TUSCALOOSA | Practically all Americans of a certain age can answer the question, “Where were you when John Kennedy died?”
So, too, can most Alabama football fans over the age of 30 or so when asked where they were when Coach Paul “Bear” Bryant died Jan. 26, 1983 at the age of 69.
I was in Montgomery covering a special session of the Alabama Legislature in the old Capitol building when a wire service reporter passing me in a musty hallway said, “Well, I guess you’ve got your work cut out for you today.”
He told me Bryant was dead, and I immediately went to work collecting the thoughts and reminiscences of the politicians, starting with Gov. George C. Wallace, who called Bryant “a man among men” and added that he prayed that God “will bless and keep his family -- [widow] Mary Harmon, the children, grandchildren and all at this time of great sadness.”
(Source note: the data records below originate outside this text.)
Estimates for ideal, clean interfaces

R-3m NaScO2 (0001) with a Pnma TiSi (001) overlayer by surrogate r2SCAN+rVV10 (remark: this method failed a lab check: work of separation) → work of separation 0.55 J/m²
Pm-3m TbMg (100) with a P63/mmc Zr (0001) overlayer by surrogate r2SCAN+rVV10 → work of separation 2.67 J/m²
Cmcm Sr3Sn2O7 (100) with a Pnnm FeAs2 (101) overlayer by surrogate r2SCAN+rVV10 → work of separation 0.9 J/m²
Fm-3m ScSe(100) on I-42d CdSnAs2(100) by surrogate r2SCAN+rVV10 (remark: this method failed a lab check: work of separation) → work of separation 0.68 J/m²
Imm2 Cu2GeTe3(101) on I-4 Ni3P(110) by surrogate r2SCAN+rVV10 → work of separation 1.59 J/m²
Pm-3m ZrIr3 (100) with a Pm-3m TiIr3 (100) overlayer by surrogate r2SCAN+rVV10 → work of separation 7.53 J/m²
Pnma PtSi(011) on P63/mmc CaIn2P2(0001) by surrogate r2SCAN+rVV10 (remark: this method failed a lab check: work of separation) → work of separation 2.02 J/m²
Fm-3m Ni (110) with a P4132 Ta3Al2C (110) overlayer by surrogate r2SCAN+rVV10 → work of separation 4.47 J/m²
C2/m Zn2V2O7 (021) with an I4/m Zr5Te4 (100) overlayer by surrogate r2SCAN+rVV10 (remark: this method failed a lab check: work of separation) → work of separation 1.27 J/m²
P63/mcm Sc5Ge3 (0001) with a P4/mmm TiAl (110) overlayer by surrogate r2SCAN+rVV10 → work of separation 2.34 J/m²
Sn (100) coating on TiO2 (100) (rutile structure) by surrogate r2SCAN+rVV10 (remark: this method failed a lab check: a work of adhesion's change between two substrates) → work of separation 0.48 J/m²
Pm-3m TbHg(100) on Cmcm FeAl6(111) by surrogate r2SCAN+rVV10 → work of separation 2.69 J/m²
Be (0001) coating on LiGaO2 (010) (β-NaFeO2 type) by surrogate r2SCAN+rVV10 (remark: this method failed a lab check: a work of adhesion's change between two substrates) → work of separation 1.61 J/m²
P63/mmc TaS2(0001) on P42/mnm GeO2(100) by surrogate r2SCAN+rVV10 (remark: this method failed a lab check: work of separation) → work of separation 0.27 J/m²
F-43m CdTe (111)B with a C2/m Ga4GeO8 (20-1) overlayer by surrogate r2SCAN+rVV10 → work of separation 0.43 J/m²
Pb (111) coating on SnO2-terminated BaSnO3 (001) (cubic perovskite type) by surrogate r2SCAN+rVV10 (remark: this method failed a lab check: a work of adhesion's change between two substrates) → work of separation 0.95 J/m²
F-43m GaP (111)A with a Cmce Ga (100) overlayer by surrogate r2SCAN+rVV10 (remark: this method failed a lab check: work of separation) → work of separation 1.29 J/m²
Pmmn Cu3Al (100) with a C2/m Nb2Se (100) overlayer by surrogate r2SCAN+rVV10 → work of separation 2.16 J/m²
Re (0001) coating on ZnF2 (100) (rutile type) by surrogate r2SCAN+rVV10 (remark: this method has passed no lab check, and failed one on pairs that react) → work of separation 0.78 J/m²
P-3m1 Co2AlSi2(0001) on R-3m Sr2NBr(0001) by surrogate r2SCAN+rVV10 (remark: this method failed a lab check: work of separation) → work of separation 0.28 J/m²
R-3c LaAlO3 (11-20) with a Fm-3m SnTe (110) overlayer by surrogate r2SCAN+rVV10 → work of separation 0.63 J/m²
Fm-3m Pb(100) on C2/m TaAs2(20-1) by surrogate r2SCAN+rVV10 → work of separation 1.23 J/m²
Ni (111) coating on YTaO4 (−111) (M′-fergusonite type) by surrogate r2SCAN+rVV10 (remark: this method failed a lab check: a work of adhesion's change between two substrates) → work of separation 1.29 J/m²
I41/amd ZrSiO4 (110) with a P4/mmm SrNb4O6 (001) overlayer by surrogate r2SCAN+rVV10 (remark: this method failed a lab check: work of separation) → work of separation 1.2 J/m²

Tuscaloosa State Sen. Ryan DeGraffenried, who died of a heart attack last year, announced Bryant’s death on the floor of the state senate in an emotional statement in which he called Bryant “a great man and great personal friend.”
DeGraffenried said that his then 7-year-old son, who is now a Tuscaloosa attorney, had met Bryant for the first time the Saturday before his death.
“My little boy idolized him,” DeGraffenried on the senate floor. “He has a framed, signed picture of him hanging on the wall above his bed.
“Just last Saturday,” he continued, as tears began to trickle down cheeks in the stately old Capitol, “I took my son hunting down on Paul Jr.’s farm and when he went by the house there was Coach Bryant eating breakfast. You wouldn’t believe how excited my son was [to meet him].”
Cullman Rep. Tom Drake, who played football at Alabama before Bryant arrived, but served briefly as an assistant coach under him, also had a poignant story to tell.
Bryant had called him and said he was coming to Montgomery in a few days, said Drake, who was also an attorney and professional wrestler going by the name of “The Cullman Comet.”
“When I talked to him I kidded him about getting one of those ‘315’ commemorative rings [for setting the record for most college football games won as a head coach] and reminded him that it was me and [former Tuscaloosa Sen. Bert Bank] who named Bryant-Denny Stadium after him,” Drake said.
“I kidded him and told him if he didn’t get me one of those rings we were going to rename it Dye-Denny Stadium [after then Auburn Coach Pat Dye] and he said he’d be sure and get me the ring. Now I don’t know if I’ll ever see that ring or not.”
While I was feverishly calling in up-dates through the day -- we didn’t have computers or the Internet then -- for a special edition, City Hall reporter Ken Stickney, who would later become our editorial page editor before moving on to Monroe, La., where he is the managing editor of The News Star, was busy reporting on the home front.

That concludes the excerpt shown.